Last Monday, I got a text that a half-acre fire started in the canyon where we live. Our Southern California community is an arsonist’s wet dream: a year-round tinderbox, drier than a bucket of Saharan sand. During the 30-minute drive home, the half-acre turned into ten, and the fire was promoted to naming status. The given name? The Airport Fire. A bit of a misnomer since the airport catered to remote control airplanes the size of a Pomeranian and not, ya know, actual airplanes.
Right away online rumors started flying. Some hobbyist, cosplaying as Orville and Wilbur Wright, crashed his model airplane into the brush and now California is going to look like Chernobyl. This was just early hearsay, and it crashed and burned quicker than the spread of the fire. The truth was worse.
The thermometer hit 107°F that Monday—it had been that hot or hotter the previous five days—and some shot-caller with government-induced brain damage thought it would be the perfect day to fire up a bulldozer and move around some boulders, which was in the interest of—wait for it—preventing a wildfire. Some sources say that the bulldozer malfunctioned and caused a spark; others say one boulder knocked up another and gave birth to hellfire; and still others say that the bulldozer unwittingly opened up a portal to hell and Lucifer Brimstone himself popped in to say hello.

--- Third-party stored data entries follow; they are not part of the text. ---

Relaxed structures: La4Sc

Hydrostatic pressure was applied to La4Sc. The atoms and the lattice relaxed at each pressure.

La4Sc (R-3m), relaxed in PBEsol (our DFT code):
{"group": "R-3m", "cell": {"a": 3.563, "c": 43.117}, "sites": [["La", "6c", 0, 0, 0.2018], ["La", "6c", 0, 0, 0.3957], ["Sc", "3a", 0, 0, 0]]}

La4Sc (R-3m), relaxed in rMS-RPBEl (VASP):
{"group": "R-3m", "cell": {"a": 3.657, "c": 44.335}, "sites": [["La", "6c", 0, 0, 0.2015], ["La", "6c", 0, 0, 0.3956], ["Sc", "3a", 0, 0, 0]]}

La4Sc (R-3m), relaxed in HSE03 (our DFT code):
{"group": "R-3m", "cell": {"a": 3.707, "c": 44.78}, "sites": [["La", "6c", 0, 0, 0.2012], ["La", "6c", 0, 0, 0.3939], ["Sc", "3a", 0, 0, 0]]}

La4Sc (R-3m), relaxed in HSE06 (our DFT code):
{"group": "R-3m", "cell": {"a": 3.713, "c": 44.781}, "sites": [["La", "6c", 0, 0, 0.201], ["La", "6c", 0, 0, 0.3935], ["Sc", "3a", 0, 0, 0]]}

La4Sc (R-3m), at 0.5 GPa, relaxed in r2SCAN (our DFT code):
{"group": "R-3m", "cell": {"a": 3.638, "c": 44.032}, "sites": [["La", "6c", 0, 0, 0.2016], ["La", "6c", 0, 0, 0.3947], ["Sc", "3a", 0, 0, 0]]}

La4Sc (R-3m), at 0.5 GPa, relaxed in PBEsol (our DFT code):
{"group": "R-3m", "cell": {"a": 3.545, "c": 42.867}, "sites": [["La", "6c", 0, 0, 0.2018], ["La", "6c", 0, 0, 0.3958], ["Sc", "3a", 0, 0, 0]]}

La4Sc (R-3m), at 0.5 GPa, relaxed in HSE03 (our DFT code):
{"group": "R-3m", "cell": {"a": 3.685, "c": 44.531}, "sites": [["La", "6c", 0, 0, 0.2014], ["La", "6c", 0, 0, 0.3941], ["Sc", "3a", 0, 0, 0]]}

La4Sc (R-3m), at 0.5 GPa, relaxed in HSE06 (our DFT code):
{"group": "R-3m", "cell": {"a": 3.69, "c": 44.53}, "sites": [["La", "6c", 0, 0, 0.2011], ["La", "6c", 0, 0, 0.3937], ["Sc", "3a", 0, 0, 0]]}

La4Sc (R-3m), at 1 GPa, relaxed in r2SCAN (our DFT code):
{"group": "R-3m", "cell": {"a": 3.617, "c": 43.755}, "sites": [["La", "6c", 0, 0, 0.2017], ["La", "6c", 0, 0, 0.3948], ["Sc", "3a", 0, 0, 0]]}

La4Sc (R-3m), at 1 GPa, relaxed in PBEsol (our DFT code):
{"group": "R-3m", "cell": {"a": 3.527, "c": 42.625}, "sites": [["La", "6c", 0, 0, 0.2018], ["La", "6c", 0, 0, 0.3959], ["Sc", "3a", 0, 0, 0]]}

La4Sc (R-3m), at 1 GPa, relaxed in HSE03 (our DFT code):
{"group": "R-3m", "cell": {"a": 3.664, "c": 44.294}, "sites": [["La", "6c", 0, 0, 0.2015], ["La", "6c", 0, 0, 0.3942], ["Sc", "3a", 0, 0, 0]]}

La4Sc (R-3m), at 1 GPa, relaxed in HSE06 (our DFT code):
{"group": "R-3m", "cell": {"a": 3.668, "c": 44.29}, "sites": [["La", "6c", 0, 0, 0.2013], ["La", "6c", 0, 0, 0.3939], ["Sc", "3a", 0, 0, 0]]}

La4Sc (R-3m), at 1.5 GPa, relaxed in r2SCAN (our DFT code):
{"group": "R-3m", "cell": {"a": 3.598, "c": 43.489}, "sites": [["La", "6c", 0, 0, 0.2018], ["La", "6c", 0, 0, 0.395], ["Sc", "3a", 0, 0, 0]]}

La4Sc (R-3m), at 1.5 GPa, relaxed in PBEsol (our DFT code):
{"group": "R-3m", "cell": {"a": 3.511, "c": 42.392}, "sites": [["La", "6c", 0, 0, 0.2018], ["La", "6c", 0, 0, 0.3961], ["Sc", "3a", 0, 0, 0]]}

La4Sc (R-3m), at 1.5 GPa, relaxed in HSE03 (our DFT code):
{"group": "R-3m", "cell": {"a": 3.644, "c": 44.066}, "sites": [["La", "6c", 0, 0, 0.2016], ["La", "6c", 0, 0, 0.3943], ["Sc", "3a", 0, 0, 0]]}

La4Sc (R-3m), at 1.5 GPa, relaxed in HSE06 (our DFT code):
{"group": "R-3m", "cell": {"a": 3.648, "c": 44.059}, "sites": [["La", "6c", 0, 0, 0.2014], ["La", "6c", 0, 0, 0.394], ["Sc", "3a", 0, 0, 0]]}

La4Sc (R-3m), at 2 GPa, relaxed in r2SCAN (our DFT code):
{"group": "R-3m", "cell": {"a": 3.579, "c": 43.233}, "sites": [["La", "6c", 0, 0, 0.2019], ["La", "6c", 0, 0, 0.3951], ["Sc", "3a", 0, 0, 0]]}

La4Sc (R-3m), at 2 GPa, relaxed in PBEsol (our DFT code):
{"group": "R-3m", "cell": {"a": 3.495, "c": 42.173}, "sites": [["La", "6c", 0, 0, 0.2018], ["La", "6c", 0, 0, 0.3962], ["Sc", "3a", 0, 0, 0]]}

La4Sc (R-3m), at 2 GPa, relaxed in rMS-RPBEl (VASP):
{"group": "R-3m", "cell": {"a": 3.575, "c": 43.317}, "sites": [["La", "6c", 0, 0, 0.2016], ["La", "6c", 0, 0, 0.3961], ["Sc", "3a", 0, 0, 0]]}

La4Sc (R-3m), at 2 GPa, relaxed in HSE03 (our DFT code):
{"group": "R-3m", "cell": {"a": 3.625, "c": 43.844}, "sites": [["La", "6c", 0, 0, 0.2017], ["La", "6c", 0, 0, 0.3945], ["Sc", "3a", 0, 0, 0]]}

La4Sc (R-3m), at 2 GPa, relaxed in HSE06 (our DFT code):
{"group": "R-3m", "cell": {"a": 3.628, "c": 43.838}, "sites": [["La", "6c", 0, 0, 0.2016], ["La", "6c", 0, 0, 0.3942], ["Sc", "3a", 0, 0, 0]]}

Getting back home to start our evacuation proved difficult. There are only two ways into our canyon, and the first was chaos. Our canyon is populated with horse folk. Horse folk don’t like to be told what to do. In fact, they like to tell 1,000-pound animals what to do. So when a police officer informed them that they could not drive into the canyon to fetch their Appaloosas and their Friesians and their Clydesdales since first responders needed access, the horse folk went a little outlaw.
Several of them tried to drive around the barricade, but they didn’t know who they were dealing with. This police officer looked like a Pixar character. He was all belly. I looked at him and thought, That is one roly poly solar plexus. Still, the man could move. A pickup tried to slip the barricade, and the cop boxed him out. A couple of SUVs got the same treatment. This portly police officer pulled out all the steps—he sashayed and cha-cha’d, he sidestepped and two-stepped—and nobody got by him unless their rig was fire engine-red and screaming wee-woo.
I drove seven miles to the other canyon entrance. The cop running that checkpoint had maybe 5% of the Pixar cop’s charm. I gave him my ID and said I had family and animals to evacuate. He checked it, threw a look over his shoulder at the hellfire, and said “Good luck” with such coldness that I figured the firefighters could end the blaze by neutering this guy and dropping his icy testicles on the flames.
I arrived home just a few minutes after my wife, and she was already soaked in sweat. She rarely sweats, and when she does, she insists she’s not sweating but rather glowing. Still, nothing turns your reality into a schvitz quite like an emergency evacuation.
When the thought enters your mind that you could lose everything, and it’s confirmed by the sight of a blazing tempest of doom, what’s important and essential snaps into focus. For me, it was my dad’s guitar and a couple of Mont Blanc pens. For my wife, it was jewelry she’s inherited, our wedding album, framed pictures of the kids. Keepsakes and heirlooms, the things that hold our broken hearts together.
Because the evacuation was temporary and not yet mandatory, we had time to text the kids and ask what they wanted us to grab. My daughter wanted a box of letters from friends, her journal, her baby blanket, and the box of money she’s been saving since she was a toddler. My son wanted one thing: his Dove Body Wash. No shit.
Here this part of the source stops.